There are three ways to send in your questions:
(The questions may be lightly edited for grammar/clarity/etc.)
Carol: I was shocked to discover that something literally tore apart two shrubs and threw pieces of them everywhere. One shrub was a forsythia which I had cut back. The other is this one that I don’t recall the name of. There is one untouched in the back left of the photo. Pieces were torn off and strewn about everywhere. One piece was about four feet away. Deer have decimated my day lilies around these bushes and are constantly in my yard. This damage is not the work of deer. Would a bear do this? There have been sightings in our neighborhood this summer. Any help would be much appreciated.
Doug: Wow, that’s strange to see shrub damage like that. I don’t think it would be bear. Deer might be the culprit. Try to find any signs of tracks or scat (feces) that might help you solve the problem. Another idea might be kids…
Jody: How do you overwinter dahlia tubers? Last summer was my first time planting dahlias — I’m not sure why I was so late to the party! I dug out the tubers, put them in a net bag and stored them in the basement.

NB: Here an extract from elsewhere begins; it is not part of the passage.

With r2SCAN meta-GGA, we obtain for an O atom (bonded to 2 In and 1 Zn; 3.55 Å from the defect) at interstitial H (charge -1; as a hydroxyl; nearest metals Ga at 2.5 Å, Zn at 2.5 Å, In at 2.7 Å, Zn at 3.0 Å and In at 3.1 Å) in a-InGaZnO$_{4}$ at a low density of 5.24 g/cm³ (remark: not checked against measurements; a learned potential made the glass; it may ionize in a larger cell; metals trap two of the electrons, and in HSE06 such forms are almost never as stable as charge +1; includes a lasting rearrangement of the glass; without the cell's charged background, about 0.2 eV higher per unit of positive charge; with the core hole its sign may differ) an initial-state O 1s core-level shift (CLS) from the mean O binding energy in the defect-free film of 0.08 eV and a change in the atom's initial-state O 1s binding energy on introducing the defect of -0.12 eV.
Simulation summary

Within HISS, a C vacancy near the interface of SiO2 on 4H-SiC(1-100) (5.6 Å into the 4H-SiC from interface 1, at a site bonded to 4 Si) (remark: one site in one model; the same calculation in HSE06 missed its lab check) is found to have a Hubbard U of the defect level, U_eff, with q = +1 as the middle charge state of 0.25 eV and a Hubbard U of the defect level, U_eff, with q = 0 as the middle charge state of 0.99 eV.

A substitutional La atom (LaTa) in cubic elemental tantalum (Im-3m, no. 229) was studied in RPBE + defect scattering theory, where its specific residual resistivity (dilute limit) equals 4.07 μΩ cm per at.%.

This spring, most of the tubers had dried into nothing but a husk.
Doug: Here’s how I do it: Wait until frost kills the top and cut them down to about two inches. Cover the hollow stems with foil to stop water from getting in there. Wait two weeks and dig the tubers. In that time their eyes, like potatoes, will swell. A tuber needs an eye to bloom next year. Don’t wash them off.
Put them in a dry place on newspaper for a day or two. I like to separate them in the fall and discard the tubers without eyes. Then I put them in a big plastic container filled with vermiculite. I’ll put down a layer of the material, then some tubers so they are not touching, then another layer and so on. The best place to store the container is cool, but never below freezing. Check on them once a month to make sure they are not rotting or drying out.

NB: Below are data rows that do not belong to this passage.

| crystal | symmetry | case | theory | remark | result |
|---|---|---|---|---|---|
| Y2Au2In | P4/mbm, no. 127 | - | HSE06 | - | density of states within about 0.4 eV of the Fermi level 0.488 states/eV per atom |
| W7Ag | Cmmm | (010) surface, 8.9 Å film | r2SCAN+rVV10+SOC | doubtful: it includes the strain energy of another functional's geometry | surface energy 3.5 J/m² |
| LaRu2GeN | Cmcm | neutral Ru vacancy, 30-atom cell, from the pure elements | optB88-vdW | doubtful: it includes the strain energy of another functional's geometry | defect formation energy 1.0 eV |
| Ta3W4N7 | P-6m2, no. 187 | - | PET-MAD-S 1.6 (machine-learned potential) | - | elastic constant C44 105.5 GPa; Poisson's ratio (Hill average) 0.300 |
| zircon-type hafnium orthosilicate | - | point defect Fe_Si, 1-in-8 replacement | r2SCAN | - | lattice constant a 6.595 Å; lattice constant c 6.015 Å; mean distance from the doped site to its 4 nearest neighbours 1.756 Å; change in volume per atom 1.120 % |
| Co2NiCuAl4 | Amm2 | neutral Al vacancy (site 1 of 2), 32-atom cell | PBEsol | - | density of states within about 0.4 eV of the Fermi level 0.551 states/eV per atom |
| Cd3ZnSe4 | P-43m, no. 215 | point defect V_Se^×, 32-atom supercell, referenced to the pure elements | HSE06 | doubtful: it includes the strain energy of another functional's geometry | defect formation energy 2.9 eV |
| Hf2RuGe2 | P4/mbm, no. 127 | (100) surface plane, film thickness 12.8 Å | MS-PBEl | - | work function 4.0 eV |
| Sr3Zn3Ga | P-1 | Hg substituting for Zn (next to 2 Zn), 1 in 12 | r2SCAN | - | density of states within about 0.4 eV of the Fermi level 0.623 states/eV per atom |
| HfCu2 | P6/mmm | (10-11) surface, 20.1 Å film | r2SCAN | - | mean distance to the nearest neighbour 2.526 Å; distance between the film's outermost nuclei 18.86 Å; shortest distance between two atoms 2.395 Å |
| Sc3Ir2Ga3 | P31m, no. 157 | point defect Hf_Sc, 1-in-9 replacement | vdW-DF-C09 | - | density of states within about 0.4 eV of the Fermi level 0.579 states/eV per atom |
| Hf2NbAl | Cmcm, no. 63 | point defect H_i^×, 32-atom simulation cell | HSE06 | - | density of states within about 0.4 eV of the Fermi level 0.670 states/eV per atom |
| TiMo8 | C2/m, no. 12 | (100) surface plane, film thickness 12.0 Å | r2SCAN | - | density of states within about 0.2 eV of the Fermi level 0.592 states/eV per atom |
| CoPSe | P21/c | - | r2SCAN+rVV10 | - | theoretical smallest direct gap 0.836 eV |
| MgNiAu6 | P4/mmm, no. 123 | point defect Co_Ni, 1-in-4 replacement | PBEsol | - | substitution energy 0.7 eV |
| Ti2WMoC4 | R3m, no. 160 | (11-20) surface plane, film thickness 6.1 Å | HSE06 | - | work function 4.1 eV |
| Cd2ZnS2Te | Cm, no. 8 | (010) surface plane, film thickness 6.2 Å | r2SCAN+SOC | - | electron affinity 3.7 eV |
| Ca2CdI6 | C2/m | sheet, 2 layers | rVV10 | - | electron affinity 4.2 eV |
| CoSe (cobalt monoselenide) | R-3m, no. 166 | two-dimensional crystal, layer count 4 | HSE06 | - | density of states within about 0.2 eV of the Fermi level 0.566 states/eV per atom |
| beta-RbCO2 | - | - | sX-LDA | - | theoretical band gap 4.6 eV |
| FeNiZn2 | P4mm | neutral Fe-on-Zn antisite (next to 4 Ni and 8 Zn), 32-atom cell | r2SCAN | - | density of states within about 0.4 eV of the Fermi level 0.476 states/eV per atom; spin polarisation near the Fermi level -39.37 %; largest spin moment on one atom 2.977 μB |
| zinc-blende BeSe | F-43m | Ir substituting for Be, 1 in 27 | MS0 | - | net spin moment of the cell 3.001 μB; largest spin moment on one atom 1.558 μB |
| InGa2Te2Se | Cm, no. 8 | two-dimensional crystal, 1L | PBEsol+D3 | - | mean electron mass 0.27 electron masses |
| InAl2As3 | Cmc21, no. 36 | (110) surface plane, film thickness 12.3 Å | PBEsol | - | ionization potential 5.2 eV |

Marci: I’m hoping you can please help me with my rose bushes. I have very old rose bushes — at least 40 years old — and I need to know what I can do this fall to help them. In the past, I have been negligent with them. I also planted creeping Jenny in with the roses and love the color contrast, but I am afraid that this may be detrimental to the roses.
Doug: I wouldn’t worry about the creeping Jenny, as it’s nearly impossible to get rid of anyway. It shouldn’t make much of a difference for the roses. One thing you can do as things get cooler is mulching the roses at the base. You don’t want the mulch to touch the base of the plant, just around it. This will keep the soil evenly moist and act as a blanket over the winter. I’d start in earnest in April by adding Rosetone to the base of each plant on a monthly basis. That will help immensely. Many roses also benefit from pruning as they begin to leaf out.

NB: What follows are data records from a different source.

* TlCuZrTeS₂ (Cmcm, no. 63): r²SCAN+rVV10 plasma frequency 0.82 eV, rms Fermi velocity 2.89 ×10⁵ m/s, resistivity times mean free path 225 ×10⁻¹⁶ Ω m², lowest plasma frequency 0.28 eV, highest plasma frequency 1.05 eV, resistivity times mean free path along best axis 155 ×10⁻¹⁶ Ω m²
* BaRhAsO₆ (P312, no. 149): DFT (r2SCAN) quadrupole coupling size (O) 5.17 MHz, highest NQR line (O) 1.37 MHz
* La₂AcGaN₄ (Cmcm, no. 63): r²SCAN shifted to the HSE06 gap theoretical onset above band gap 0.58 eV, onset of direct absorption at 10 per μm 3.17 eV, direct absorption at 589 nm 2.4 per μm, efficiency of an ideal solar cell 0.5 μm thick by direct absorption 16.1 %
* Sr₅YS₆ (C2/m, no. 12): r²SCAN+rVV10 reflectance (450 nm) 12 %, reflectance (550 nm) 9 %, reflectance (633 nm) 7 %, reflectance (650 nm) 6 %
* Fe₆CoNi (R3̄m, no. 166): r²SCAN + spin-orbit coupling orbital moments (spins along c, Co) 0.066 μB, orbital moments (spins along c, Ni) 0.066 μB, orbital moments (spins along a, Co) 0.067 μB, orbital moments (spins along a, Ni) 0.066 μB
* LiZnPSe₄ (I4̄, no. 82): r²SCAN+rVV10 bulk modulus 30 GPa
* Pd₄Cu₄Au (I4/mmm, no. 139): DFT (r2SCAN) (remark: metallic, and in good metals electrons carry most of the heat) bulk over shear modulus 3.36, longitudinal sound speed 4.51 km/s, transverse sound speed 2.08 km/s, mean sound speed 2.35 km/s, Debye temperature 291 K, minimum lattice thermal conductivity 0.84 W/(m K)
* BaIn₂As₂ (P6₃/mmc, no. 194): r²SCAN+rVV10 sunlight absorbed by an opaque piece 62 %, daylight through a 10 nm film 33 %, width of hyperbolic range 0.00 eV, mean interband ε2 from 800 to 2500 nm 1.6
* YNbON₂ (Pmc2₁, no. 26): DFT (r2SCAN) energy of formation -2.10 eV/atom
* Ti4Ta2Si3C3 (C2/c): DFT (r2SCAN) reflectance (450 nm) 45 %, reflectance (550 nm) 46 %, reflectance (633 nm) 48 %, reflectance (650 nm) 48 %
* Li₄AgI₅ (P3m1, no. 156): r²SCAN+rVV10 volume 32.6 Å³/atom
* IrPSe (Pca2₁, no. 29): DFT (r2SCAN) elastic constant (C11) 406 GPa, elastic constant (C12) 75.3 GPa, elastic constant (C13) 75.6 GPa, elastic constant (C22) 375 GPa, elastic constant (C23) 73.8 GPa, elastic constant (C33) 414 GPa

Roy: I have an area ready to go for planting grass. What is the brand of grass you talk about? I think it is a dark green variety. The area I am planting will go from full sun to only high sun in between two houses about 30 feet apart. I plan to use mushroom manure to cover the seed.
Doug: I like either Black Beauty from Jonathan Green or Penn State mix for sun. How long will the sun be on the grass, longer than six hours? If so, choose a sun-loving seed. If it’s not getting that much, Shady Nooks from Jonathan Green and Penn State mix for shade would be my recommendations.
Debbi: Are there any products to get rid of fleas in the lawn that are safe and organic? A toddler likes to play in the lawn, which is why I need something safe.
Doug: This product from Wondercide uses cedar oil, which is a safe product for humans and pets.